How Site Recovery Works


NAKIVO Backup & Replication’s Site Recovery functionality allows you to construct a recovery
workflow (i.e., a Site Recovery job) from the available actions, such as:
 Starting or stopping VMware and Hyper-V VMs, as well as EC2 instances
 Performing Failover or Failback for VMware and Hyper-V VMs, as well as EC2 instances
 Running or stopping specific data protection jobs created in NAKIVO Backup & Replication
 Running specific scripts
 Attaching or detaching repositories
 Sending an email
 Waiting for a specified period of time

Tailor Site Recovery Jobs for Any Use Case or Scope


There are three main points to consider when exploring NAKIVO Backup & Replication’s Site
Recovery functionality: simplicity, reliability, and versatility.

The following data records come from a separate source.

Sb -7.732 16.938 11.145
B -11.469 1.078 11.915
Sb -4.215 10.928 12.04
Sb -4.219 14.994 12.036
Se -10.483 2.743 12.247
Se -10.496 6.907 12.214
Se -10.448 10.95 12.231
Se -10.45 14.939 12.226
Se -10.47 18.951 12.206
Se -6.639 6.951 13.069
Se -6.604 10.955 13.074
Se -6.608 14.951 13.077
Sb -11.789 4.9 13.391
Sb -11.762 20.936 13.38
Sb -11.652 8.95 13.545
Sb -11.647 16.945 13.527
Sb -11.665 12.95 13.559
Se -3.423 12.956 13.823
Se -9.483 8.914 15.126
Se -9.477 12.945 15.145
Se -9.484 16.974 15.13
Sb -5.602 12.964 15.353
Sb -10.262 10.939 16.909
Sb -10.26 14.956 16.907
Se -11.393 8.944 18.921
Se -11.357 12.951 18.863

A periodic cell (BSb47Se72, charge -2), relaxed in r2SCAN+rVV10:
120
Lattice="0 11.9659 11.609 0 11.9659 -11.609 -12.0115 0 11.609" pbc="T T T"
Se -0.63 14.849 -7.284
Se -0.669 10.897 -7.183
Sb -1.733 9.022 -5.352
Sb -1.696 12.865 -5.388
Sb -6.33 10.989 -3.849
Se -2.516 14.978 -3.568
Se -2.625 6.951 -3.472
Se -2.585 11.02 -3.492
Sb -0.257 18.881 -2.43
Sb -0.263 3.178 -2.275
Se -8.514 10.966 -2.315
Sb -0.351 10.922 -2.095
Sb -0.413 7.053 -2.039
Sb -0.27 14.876 -2.036
Se -5.355 8.967 -1.55
Se -5.363 12.95 -1.534
Se -5.39 16.929 -1.492
Se -1.564 17.016 -0.822
Se -1.587 20.9 -0.839
Se -1.502 4.895 -0.622
Se -1.543 9.013 -0.58
Se -1.548 13.028 -0.621
Sb -7.736 8.941 -0.514
Sb -7.78 12.894 -0.452
Sb -4.243 7.004 0.428
Sb -4.28 10.952 0.411
Sb -4.272 14.883 0.417
Sb -4.26 18.916 0.439
Se -10.567 11.382 0.468
Se -6.656 6.989 1.43
Se -6.685 10.949 1.447
Se -6.648 14.929 1.505
Sb -0.175 17.463 1.458
Sb -0.29 20.448 1.453
Se -3.519 5.004 2.239
Se -3.519 12.923 2.235
Se -3.472 16.929 2.216
Se -3.476 20.946 2.218
Se -3.539 8.981 2.25
Se -9.546 8.968 3.398
Se -9.517 16.812 3.424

While some DR solutions require
you to spend hours upon hours configuring your virtual environment in preparation for
both actual DR and testing, Site Recovery works completely out of the box. Minimal setup is
required. Moreover, while perfectly suitable for a multitude of use cases, the functionality is
incredibly simple to use.

To name just a few examples:


 You could create a Site Recovery job to check the availability of your VMs every hour and
to inform you if any problems are detected.
 You could create a Site Recovery job that is simple enough and suitable for a small-scale
disaster. This job could include a simple Failover job to temporarily transfer key workloads
to the DR location. After that, the job can check whether the process has been completed
successfully and send you a report by email.

8
White Paper

 You could create a multi-layered Site Recovery job for complex situations when you have
to deal with the consequences of a major disaster. This job could, for example, start or
stop specific jobs (e.g. replication jobs), run specific scripts when you need to fine-tune the
process, attach specific repositories for archival purposes, and even launch a different Site
Recovery job if necessary.

There are several things you may want to consider when it comes to Site Recovery
orchestration. Planning should be the first step as it may have a direct influence on the
complexity of your recovery workflow and testing procedure.

Planning the DR Process


There are a few basic steps to take before building the first site recovery workflow:
 Define the scope. Identify the apps, services, and VMs housing them that have higher
priority in terms of data protection planning.
 Define your RPOs. The RPO essentially defines how much data (measured in time) your
business could afford to lose as a result of a disaster.
 Define your RTO. The RTO determines the period of downtime your company can
“tolerate” before the data is recovered and operations are restored. Site Recovery in
NAKIVO Backup & Replication allows you to set an RTO and see if your target can be met
with the Site Recovery job, or whether it needs to be refined or readjusted.
 Define the recovery infrastructure and recovery resources. Performing a failover
requires a significant amount of RAM and CPU resources. Thus, besides identifying which
servers are going to be housing which VM replicas, etc., you need to make sure that there
won’t be any issues during the procedure hardware-wise.
 Decide upon your testing schedule. This step is crucial and may influence the creation
of Site Recovery jobs later on, by requiring you to make it more or less complex. As an
example, if you have a complex recovery workflow in place, you may require a significant
amount of CPU and RAM resources for testing. This may be detrimental to your business
processes. Thus, you may consider creating a less elaborate workflow to accommodate
the required testing schedule.

A comprehensive emergency Site Recovery job should include Automated Failover – a step
that transfers the workloads in your production environment to your VM replicas at the DR
location. However, in order for this to work, those replicas must be created beforehand.
Only after you have replicated the VMs that are going to be involved in the DR process, can
you move on to creating a Site Recovery workflow.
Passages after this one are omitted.